- _EXERCISE OBJECTIVE_:
Using the homily on living the truth in love, answer these short questions.
(a) At which convent, and in which part of the city named with it, was the homily given?
(b) How does the homily describe the work of shepherds?
(c) According to the homily, what is the goal of the Church?

- _SUPPLIED PASSAGE_:

■ ■ ■ ■ ■

Living the Truth in Love and Growing to Full Stature in Christ, 29th Saturday (II), October 22, 2016

Fr. Roger J. Landry
Visitation Convent of the Sisters of Life, Manhattan
Saturday of the 29th Week in Ordinary Time, Year II
Memorial of St. John Paul II
October 22, 2016
Eph 4:7-16, Ps 122, Lk 13:1-9

 

To listen to an audio recording of today’s homily, please click below: 

 

The following points were attempted in the homily: 

  • Every saint’s life is meant to be a commentary on the word of God for the saint seeks, as St. Paul writes today, to “live the truth in love” and “grow to full stature in Christ,” who is the Word made flesh. So the Word of God shines light on the lives of the saints and the lives of the saints help us to understand better the Word of God. This is very much the case today with the readings the Church gives us and the celebration of the feast of St. John Paul II. Let’s begin with the Word of God and then apply it to the life of St. Karol Wojtyla.
  • St. Paul in his Letter to the Ephesians seeks to help us to focus on how God desires to help us to cooperate with Christ’s mission to reconcile all things in him and help us to become holy and immaculate in God’s sight and sanctify others. Today he stresses that grace is given to each of us “according to the measure of Christ’s gift,” who is total self-giving. Christ ascended to heaven to give us even more. He’s given us charisms — St. Paul describes some: apostles (traveling witnesses of the Lord who knew him and witnessed his resurrection and whom he made pillars), prophets (who travel to actualize the word of God and call to conversion), evangelists (who repeat what Jesus said in the Gospel so that people, in an age before many could read or had books or scroll to read, could learn the word of God), shepherds (who guide, nourish and protect the flock from wolves), and teachers (catechists, who help apply the word of God to particular circumstances) — with a clear purpose: “to “equip the holy ones for the work of ministry, for building up the Body of Christ.” Every gift is to help and form others for their Christian mission, which is service and loving others and building up Christ’s body the Church “until we all attain to the unity of faith and knowledge of the Son of God.” The goal of the Church is unity, to know Christ Jesus that we act on his will that we be one. This is what St. Paul describes as “mature manhood to the extent of the full stature of Christ” and “grow[ing] in every way into him who is the head, Christ, … who brings about the Body’s growth and builds itself up in love.” This process of maturation happens through “living the truth in love.” That’s quite a rich paragraph, but summarized it’s Christ blesses us with his gifts so that we can use those gifts for fulfilling his mission and not only grow to maturity ourselves but help the Church mature. And the gifts he gives are the truth and charity, which we’re called to live in harmony.

■ ■ ■ ■ ■

- _INPUT DATA_:
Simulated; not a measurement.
{"formula": "BiFeO3", "space_group": "R-3c", "property": "magnetocrystalline anisotropy and orbital moments", "method": {"name": "r²SCAN with spin–orbit coupling, by second variation with a local stand-in for r²SCAN's exchange–correlation kernel in the spins' response", "program": "dft", "known_error": "On insulators with first-row d³ or high-spin d⁵ ions in our tests, it missed the measured anisotropy by up to 0.35 meV per magnetic atom."}, "notes": ["In the calculated order, spins are opposed in all of the Fe–Fe pairs at 3.91 Å and in none at 5.48 Å. The real crystal's pattern can be another.", "Spin–orbit coupling is added to the collinear state by second variation. In r²SCAN the spin moments within atomic spheres are Fe ±3.82 μB. This calculation leaves out the U, so its moments and gap differ from the ground state's. Without spin–orbit coupling, and on a rough k-mesh, the gap is about 1.6 eV.", "Orbital moments are means over a site's atoms, within atomic spheres, in second variation, and positive where parallel to the atom's spin.", "With so heavy an element, second variation can be a third off a self-consistent result.", "None of the insulators with first-row d³ or high-spin d⁵ ions that we set against measurement had a measured anisotropy over 0.3 meV per magnetic atom. Where the calculated one was larger, PBE and r²SCAN have differed by as much as a factor of two or three.", "The finest k-mesh has 640 points, with 76 empty bands and a smearing of 0.05 eV.", "The anisotropy is for 0 K, and includes the dipolar energy. We haven't tested the orbital moments against measurements.", "The remaining notes are on the crystal's structure and ground state.", "In our tests on oxides, the gap in r²SCAN with a U missed measured ones by 0.5 eV on average, and was about as often too wide as too narrow.", "With spin–orbit coupling a gap in r²SCAN+U is usually too narrow, so it needn't be nearer the real one than the gap without.", "r²SCAN+U can choose the wrong magnetic order, or give one to a crystal that really has none."], "caution": "Some of these results are doubtful; see the notes after them.", "structure": {"cell": {"a": 5.582, "c": 13.308}, "sites": [["Bi", "6a", 0, 0, 0.25], ["Fe", "6b", 0, 0, 0], ["O", "18e", 0.4163, 0, 0.25]], "relaxed_in": "r²SCAN+U (U = 2.5 eV on Fe)", "starting_structure": "a calculated one from the Open Quantum Materials Database"}, "values": {"anisotropy_constant_MJ_per_m3": -0.8, "anisotropy_energy_meV_per_magnetic_atom": -0.3, "easy_plane_at_right_angles_to": "c", "direction_is_clear_of_the_known_error": false, "orbital_moments_μB": {"spins along c": {"Fe": 0.015}, "spins along a": {"Fe": 0.015}}}, "ground_state": {"method": "r²SCAN+U", "program": "dft", "energy_above_hull_meV_per_atom": 65, "magnetic_order": "antiferromagnetic"}, "notes_on_the_results": {"notes": ["The spins come out lying in the plane at right angles to c. Along c they cost 0.299 meV per magnetic atom more, so K = −0.80 MJ/m³, to within about 0.01 from the k-points and their smearing. In our tests on insulators semilocal functionals have missed by as much as this K, so which direction is easiest is in some doubt.", "In meV per magnetic atom, the energy along a less that along c is made of −0.301 from spin–orbit coupling in second variation and +0.003 from the dipolar fields of every atom's moment, an anion's too (without a sample's shape). Half the change in each element's spin–orbit energy is Bi −0.157, Fe −0.181, O +0.003. That splits what two elements cause together equally between them, and would add up to the first part if second order were exact.", "The remaining notes are on the crystal's structure and ground state.", "Another structure of this formula, a measured one (COD 2102909) in space group R3c, lies 62 meV per atom below the crystal."]}, "run_times": {"this_property": ["r²SCAN single point with force-theorem magnetic anisotropy (10 atoms, 80 k-points, spin-polarised): 27 s on 4 vCPUs (Intel Xeon).", "r²SCAN single point with force-theorem magnetic anisotropy (10 atoms, 80 k-points, 640-point k-mesh for the non-self-consistent bands, spin-polarised): 24 s on 16 vCPUs (AMD EPYC).", "pymatgen, Ewald sums of magnetic dipoles: 1 s on 4 vCPUs (AMD EPYC).", "Together these used 8.3 vCPU-minutes."]}}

■ ■ ■ ■ ■

- _WRITTEN RESPONSE_:
(a) It was given at the Visitation Convent of the Sisters of Life, in Manhattan.
(b) Shepherds guide, nourish and protect the flock from wolves.
(c) The goal of the Church is unity, to know Christ Jesus that we act on his will that we be one.